Prompt => Using the post about document dates below, explain in one to three sentences why the oldest document date fails to give the writer the date of the blood draw in health lab reports.

I was wondering if document date gets the first found date from the first 4 pages of a file or if there is any other logic behind it.
I haven’t found answers to this in the manual.
Also, I’ve been using newest or oldest document date in smart rules, which works nicely, but in some documents, like in health lab reports, there are 3 dates, one of which is the birth date (oldest), one is the date of the blood draw (the one I want), and the newest is the date of egress. I want to get the date of the blood draw as the document date, which would usually work with oldest, but the birth date is obviously in the way for that.
Is it possible to exclude birth dates from oldest document dates somehow?
Additionally, I noticed that hours and seconds never seem to work in smart rules with document date placeholders. I tried the plain, newest and oldest and it usually results in 00:00 as the result (in the filename). The hours and seconds format in the documents tested is hh:mm, e.g. 14:05.
I’m ok with using creation date for hours and seconds, just thought I’d mention it.

Provided records =>
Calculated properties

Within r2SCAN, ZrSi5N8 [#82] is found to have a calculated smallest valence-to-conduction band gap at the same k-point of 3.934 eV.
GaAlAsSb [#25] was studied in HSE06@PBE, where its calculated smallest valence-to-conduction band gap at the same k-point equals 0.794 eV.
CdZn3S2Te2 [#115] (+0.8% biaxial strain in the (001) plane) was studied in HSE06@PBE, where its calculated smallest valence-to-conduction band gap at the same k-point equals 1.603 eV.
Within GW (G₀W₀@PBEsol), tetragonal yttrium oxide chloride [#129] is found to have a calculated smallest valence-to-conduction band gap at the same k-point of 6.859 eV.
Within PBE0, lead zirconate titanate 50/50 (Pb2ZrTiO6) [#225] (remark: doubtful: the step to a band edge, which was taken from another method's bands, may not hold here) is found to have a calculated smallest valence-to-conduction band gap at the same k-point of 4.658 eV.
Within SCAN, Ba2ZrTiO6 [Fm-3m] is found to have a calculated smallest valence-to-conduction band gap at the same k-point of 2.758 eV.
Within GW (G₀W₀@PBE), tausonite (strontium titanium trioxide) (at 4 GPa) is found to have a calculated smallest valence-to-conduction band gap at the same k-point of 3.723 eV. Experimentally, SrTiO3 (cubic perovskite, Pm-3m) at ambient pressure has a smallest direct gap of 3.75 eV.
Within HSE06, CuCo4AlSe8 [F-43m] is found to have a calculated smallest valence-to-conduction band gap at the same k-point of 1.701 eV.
==
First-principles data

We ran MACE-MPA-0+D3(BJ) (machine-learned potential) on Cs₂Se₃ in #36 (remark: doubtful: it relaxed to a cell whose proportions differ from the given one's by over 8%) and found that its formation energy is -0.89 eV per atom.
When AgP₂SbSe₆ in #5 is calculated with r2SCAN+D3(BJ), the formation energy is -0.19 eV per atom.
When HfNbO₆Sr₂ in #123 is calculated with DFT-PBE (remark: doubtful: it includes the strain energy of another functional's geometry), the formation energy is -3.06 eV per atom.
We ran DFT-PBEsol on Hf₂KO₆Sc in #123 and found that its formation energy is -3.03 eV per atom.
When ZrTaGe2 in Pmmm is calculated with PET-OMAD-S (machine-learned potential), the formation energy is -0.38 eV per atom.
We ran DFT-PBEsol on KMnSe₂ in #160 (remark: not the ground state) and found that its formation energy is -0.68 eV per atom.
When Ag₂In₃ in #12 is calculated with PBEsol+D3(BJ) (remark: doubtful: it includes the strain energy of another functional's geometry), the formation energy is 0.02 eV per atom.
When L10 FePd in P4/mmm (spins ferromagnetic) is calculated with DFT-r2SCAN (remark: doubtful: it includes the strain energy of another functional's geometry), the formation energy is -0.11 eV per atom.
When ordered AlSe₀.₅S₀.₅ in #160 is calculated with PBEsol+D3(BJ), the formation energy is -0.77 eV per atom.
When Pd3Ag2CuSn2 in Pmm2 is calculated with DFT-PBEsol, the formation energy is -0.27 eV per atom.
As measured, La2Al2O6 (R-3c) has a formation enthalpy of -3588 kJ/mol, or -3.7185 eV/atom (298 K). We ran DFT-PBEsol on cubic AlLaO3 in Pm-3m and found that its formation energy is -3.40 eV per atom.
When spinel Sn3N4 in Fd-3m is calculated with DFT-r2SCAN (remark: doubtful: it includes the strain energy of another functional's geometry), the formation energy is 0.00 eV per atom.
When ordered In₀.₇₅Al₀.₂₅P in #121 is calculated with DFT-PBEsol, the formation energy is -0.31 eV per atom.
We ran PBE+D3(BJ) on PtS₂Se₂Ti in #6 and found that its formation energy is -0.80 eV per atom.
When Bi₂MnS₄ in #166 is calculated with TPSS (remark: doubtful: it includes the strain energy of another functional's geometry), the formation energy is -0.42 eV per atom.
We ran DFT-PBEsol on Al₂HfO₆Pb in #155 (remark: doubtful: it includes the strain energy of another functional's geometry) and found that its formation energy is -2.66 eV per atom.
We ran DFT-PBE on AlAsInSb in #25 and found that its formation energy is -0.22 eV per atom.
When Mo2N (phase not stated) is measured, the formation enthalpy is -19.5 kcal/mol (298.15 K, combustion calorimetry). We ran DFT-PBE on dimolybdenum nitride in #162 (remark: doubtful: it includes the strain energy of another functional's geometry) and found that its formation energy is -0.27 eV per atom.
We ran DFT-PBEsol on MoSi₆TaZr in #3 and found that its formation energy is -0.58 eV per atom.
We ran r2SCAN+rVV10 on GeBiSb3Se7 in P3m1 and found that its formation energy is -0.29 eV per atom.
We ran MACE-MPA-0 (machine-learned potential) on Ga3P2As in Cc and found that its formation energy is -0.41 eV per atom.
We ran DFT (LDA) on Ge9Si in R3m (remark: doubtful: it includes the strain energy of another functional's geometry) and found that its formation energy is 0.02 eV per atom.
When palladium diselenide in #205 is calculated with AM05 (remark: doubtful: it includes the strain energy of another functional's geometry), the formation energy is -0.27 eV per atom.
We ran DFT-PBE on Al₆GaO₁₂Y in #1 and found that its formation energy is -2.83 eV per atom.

Exercise result => The health lab reports contain three dates: the birth date, the date of the blood draw and the date of egress. The birth date is the oldest of them, so it gets in the way of the blood draw date, which oldest would usually give.